I come from a Venetian family where the imperative of every meal was to create the perfect bite. For my mamma, it meant getting up at five in the morning, while my five siblings and I were still asleep, to make homemade tortellini filled with a minced paste of delicious sopressa, parmigiano cheese, nutmeg, bread crumbs, parsley, eggs, and milk. The dough sat under a ceramic bowl for a bit before she rolled it out by hand, cut it in small circles, filled them with the paste, and finally shaped each one into a perfect delicious bite. With nine people seated around the table at every meal, we enjoyed the music—‘Mmm, che buono! Perfetto! Mamma mia! Delizioso!’—as well as the food.

 

A morsel of delicious Italian food is like one’s first kiss: it lingers on and on in one’s mind and never ceases to delight. Eat the perfect bite, and you’ll be set till the next meal. Eat the perfect bite, and your heart and your figure will remain fit.

 

Good food is an intrinsic part of the Italian psyche. In fact, Italians don’t eat to live. They live to eat. I often think of the time a classmate invited me to her house for lunch. The taste of the gnocchi with the sauce her grandmother cooked with fresh, home-grown tomatoes still stands out in my mind after more than 40 years. Many times I’ve tried to recreate that same extraordinary taste.
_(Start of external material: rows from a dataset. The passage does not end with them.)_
Relaxed surfaces of VTa2B2 (P4/mbm)

Miller indices refer to the conventional cell with roughly a = 6.0 Å, c = 3.2 Å. A slab's termination, or an adsorbate's site, needn't be the most stable one. Unless it was free, the lattice is the bulk crystal's, which may come from another functional.

A (201) slab (20 B, 20 Ta and 10 V atoms), relaxed in r2SCAN:
50
Lattice="5.9934 0 0 0 8.8219 0 0 0 24.6618" pbc="T T F"
B 3.687 2.835 7.558
B 5.303 7.246 7.558
Ta 4.137 0.455 7.723
Ta 4.853 4.865 7.723
V 5.937 2.389 7.932
V 3.053 6.8 7.932
B 2.337 1.935 8.273
Ta 1.951 4.301 8.291
B 0.66 6.346 8.273
Ta 1.046 8.712 8.291
B 5.333 0.791 9.665
B 3.657 5.202 9.665
Ta 4.071 2.816 9.881
Ta 4.92 7.227 9.881
V 3.007 0.331 10.105
V 5.983 4.742 10.105
Ta 1.092 2.265 10.413
Ta 1.905 6.676 10.413
B 2.328 4.306 10.607
B 0.668 8.717 10.607
B 5.343 3.161 11.855
B 3.648 7.572 11.855
Ta 4.926 0.786 12.032
Ta 4.064 5.197 12.032
V 2.997 2.714 12.331
V 0 7.125 12.331
Ta 1.93 0.231 12.63
Ta 1.067 4.642 12.63
B 0.651 2.267 12.807
B 2.346 6.678 12.807
B 3.665 1.123 14.055
B 5.325 5.533 14.055
Ta 4.901 3.164 14.249
Ta 4.089 7.575 14.249
V 0.01 0.687 14.557
V 2.986 5.097 14.557
Ta 1.923 2.612 14.78
Ta 1.074 7.023 14.78
B 2.336 0.226 14.997
B 0.66 4.637 14.997
Ta 4.042 1.127 16.371
B 3.657 3.493 16.389
Ta 4.948 5.538 16.371
B 5.333 7.904 16.389
V 0.057 3.039 16.73
V 2.94 7.45 16.73
Ta 1.141 0.563 16.939
Ta 1.856 4.974 16.939
B 2.306 2.593 17.104
B 0.691 7.004 17.104

A (211) slab (40 B, 40 Ta and 20 V atoms), relaxed in r2SCAN:
100
Lattice="8.8219 0 0 -4.0718 12.7682 0 0 0 25.2219" pbc="T T F"
V 8.746 0.057 7.599
Ta -0.103 5.543 8.217
B 6.4 5.83 8.193
Ta 2.226 11.857 8.219
B -0.103 12.24 8.195
B 2.803 2.827 8.388
B 5.188 9.197 8.363
V 6.831 3.608 8.477
Ta 4.331 4.666 8.498
V 0.367 9.95 8.503
Ta -2.109 11.03 8.486
Ta 2.848 8.821 8.64
B 4.306 10.701 8.602
Ta 0.475 2.473 8.675
B 1.938 4.291 8.723
B 7.214 1.207 8.767
Ta 4.827 1.677 8.861
B 0.726 7.64 8.854
Ta -1.617 8.068 8.874
V 2.374 0.777 9.38
V 4.803 7.178 9.446
Ta 2.274 6.244 10.082
Ta 4.633 12.603 10.136
B 6.319 0.306 10.198
B -0.117 6.704 10.201
B 5.203 3.542 10.315
B -1.256 9.927 10.338
V 0.333 4.333 10.516
Ta 6.686 5.453 10.49
V 2.696 10.703 10.521
Ta 0.224 11.839 10.494
Ta 2.838 3.218 10.701
Ta 5.194 9.609 10.683
B 4.311 5.129 10.76
B -2.147 11.512 10.763
B 0.793 1.951 10.901
Ta 7.234 2.407 10.909
B 3.162 8.358 10.883
Ta 0.776 8.806 10.924
V 4.748 1.516 11.562
V -1.706 7.903 11.575
Ta 2.267 0.613 12.248
B -0.103 1.065 12.246
Ta 4.633 6.993 12.243
B 2.266 7.44 12.223
B -1.245 4.29 12.372
B 1.128 10.679 12.375
Ta 0.231 6.201 12.52
Ta 2.605 12.579 12.524
V 2.714 5.086 12.611
V 5.089 11.47 12.611
Ta 5.197 3.97 12.702
Ta -1.249 10.36 12.698
B 0.228 12.26 12.846
B 6.673 5.881 12.85
B 3.162 2.731 12.999
Ta 0.796 3.178 12.979
B 5.531 9.106 12.976
Ta 3.162 9.558 12.974
V 7.134 2.268 13.646
V 0.68 8.655 13.66
Ta 4.652 1.365 14.298
B 2.266 1.813 14.339
Ta -1.806 7.764 14.313
B 4.635 8.22 14.321
Ta 0.235 0.562 14.539
B 1.117 5.042 14.462
Ta 2.59 6.953 14.521
B 3.504 11.427 14.459
Ta -1.257 4.719 14.732
V 5.095 5.838 14.705
Ta 1.132 11.1 14.728
V -1.34 12.236 14.7
B 6.684 0.244 14.884
B 0.225 6.629 14.906
B 5.546 3.467 15.021
B -0.89 9.865 15.024
Ta 3.154 3.927 15.14
Ta -3.277 10.337 15.086
V 0.625 2.993 15.776
V 3.055 9.394 15.842
Ta 7.045 2.103 16.348
B 4.702 2.531 16.368
Ta 0.601 8.494 16.361
B 3.491 5.88 16.499
Ta 4.953 7.698 16.547
B -1.786 8.964 16.455
Ta 2.58 1.35 16.582
B -2.95 12.238 16.62
V 5.061 0.221 16.719
Ta 1.097 5.505 16.724
V -1.402 6.563 16.745
Ta 3.465 11.91 16.736
B 2.625 7.344 16.834
B 0.241 0.974 16.859
B -0.972 4.342 17.029
Ta 5.531 4.628 17.005
B 1.459 10.699 17.027
Ta -0.869 11.082 17.003
V 5.504 10.114 17.623

A (110) slab (12 B, 12 Ta and 6 V atoms), relaxed in r2SCAN with the first 10 atoms held:
30
Lattice="3.2367 0 0 0 8.476 0 0 0 27.0147" pbc="T T F"
Ta 1.618 2.119 11.688
V 0 0 12.277
V 0 4.238 12.277
Ta 1.618 6.357 12.865
B 0 2.119 13.465
Ta 1.618 0.589 14.396
Ta 1.618 3.649 14.396
B 0 5.426 14.396
B 0 7.288 14.396
B 0 2.119 15.327
Ta 1.618 6.357 7.566
V 0 4.308 8.029
V 0 8.406 8.029
Ta 1.618 2.119 8.657
B 0 6.357 9.246
B 0 1.189 10.126
B 0 3.049 10.126
Ta 1.618 4.826 10.165
Ta 1.618 7.888 10.165
B 0 6.357 11.105
Ta 1.618 6.357 15.926
V 0 4.261 16.498
V 0 8.453 16.498
Ta 1.618 2.119 17.174
B 0 6.357 17.626
B 0 1.174 18.472
B 0 3.064 18.472
Ta 1.618 4.839 18.666
Ta 1.618 7.875 18.666
B 0 6.357 19.367

A (100) slab (24 B, 24 Ta and 12 V atoms), relaxed in r2SCAN:
60
Lattice="3.2367 0 0 0 11.9869 0 0 0 32.8803" pbc="T T F"
V 0 9.131 7.57
B 0 5.427 8.349
B 0 11.345 8.313
Ta 1.618 7.071 8.502
Ta 1.618 0.939 8.581
Ta 1.618 4.067 9.283
Ta 1.618 10.057 9.373
B 0 2.282 9.782
B 0 8.315 9.77
V 0 0.038 10.481
V 0 6.011 10.475
B 0 3.661 11.027
B 0 9.648 11.134
Ta 1.618 1.943 11.537
Ta 1.618 7.911 11.523
Ta 1.618 4.894 12.335
Ta 1.618 10.905 12.371
B 0 0.671 12.791
B 0 6.645 12.782
V 0 3.004 13.443
V 0 8.989 13.458
B 0 5.328 14.091
B 0 11.333 14.107
Ta 1.618 1.085 14.527
Ta 1.618 7.07 14.516
Ta 1.618 4.08 15.357
Ta 1.618 10.07 15.358
B 0 2.339 15.78
B 0 8.329 15.782
V 0 0 16.44
V 0 5.993 16.44
B 0 3.658 17.098
B 0 9.648 17.1
Ta 1.618 1.917 17.522
Ta 1.618 7.907 17.523
Ta 1.618 4.917 18.364
Ta 1.618 10.901 18.353
B 0 0.654 18.773
B 0 6.659 18.789
V 0 2.998 19.422
V 0 8.982 19.438
B 0 5.342 20.099
B 0 11.316 20.089
Ta 1.618 1.081 20.509
Ta 1.618 7.092 20.545
Ta 1.618 10.044 21.344
Ta 1.618 4.076 21.357
B 0 2.339 21.746
B 0 8.326 21.853
V 0 5.976 22.405
V 0 11.949 22.4
B 0 3.672 23.111
B 0 9.705 23.098
Ta 1.618 1.929 23.508
Ta 1.618 7.92 23.597
Ta 1.618 11.048 24.3
Ta 1.618 4.916 24.378
B 0 6.559 24.531
B 0 0.642 24.567
V 0 2.856 25.31

A (310) slab (24 B, 24 Ta and 12 V atoms), relaxed in r2SCAN:
60
Lattice="3.2367 0 0 0 18.9529 0 0 0 25.4391" pbc="T T F"
Ta 1.618 11.105 7.662
B 0 16.932 7.717
Ta 1.618 7.978 7.803
V 0 3.767 8.047
B 0 6.388 8.026
V 0 13.199 7.975
B 0 1.32 8.228
Ta 1.618 18.574 8.211
Ta 1.618 15.451 8.378
B 0 9.595 8.581
B 0 11.276 9.339
Ta 1.618 5.427 9.382
Ta 1.618 2.332 9.553
B 0 0.493 9.794
V 0 7.64 9.897
V 0 17.057 9.913
B 0 14.628 9.965
Ta 1.618 12.851 10.138
Ta 1.618 9.786 10.345
B 0 3.912 10.364
B 0 5.579 11.207
Ta 1.618 18.692 11.361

And even though I don’t grow my own tomatoes, or knead the dough by hand, or stuff and shape the tortellini to perfection like my mother did, I—like most Italians—still aim to create the perfect bite.

 

One of my favorite dishes is salmone con salsa piccante because it tastes delicious, melts in your mouth and it never fails to give a dinner party un senso d’eleganza. You can serve it hot during dinner as an entrée, or cold as your pezzo forte during a cocktail party. And it can be ready in approximately 15 minutes, depending on the fish’s thickness.

 

 

SALMON WITH HOT SAUCE

1 whole salmon, fillet

Olive oil

Parsley

Basil

Cilantro

Garlic

¼ onion, finely chopped

3 tablespoons capers

Two Roma tomatoes

1 red pepper

Juice of 1 lemon + lemon slices

Salt

Lemon pepper

 

Finely chop all of the herbs and vegetables and mix them with the olive oil, the juice from the lemon, salt and pepper. You may prepare the mixture in the morning and then store it in the refrigerator until it’s time to put the salmon in the oven.

 

Preheat oven to 375ºF.  Place a sheet of foil on top of a baking dish and lay salmon in the center. Pour mixture on top of salmon. Cover with more foil, folding the edges together.

 

Cook salmon for15 minutes. Then check the thickest side with a knife to see if it’s done.

 

Garnish the dish with lemon slices and herbs.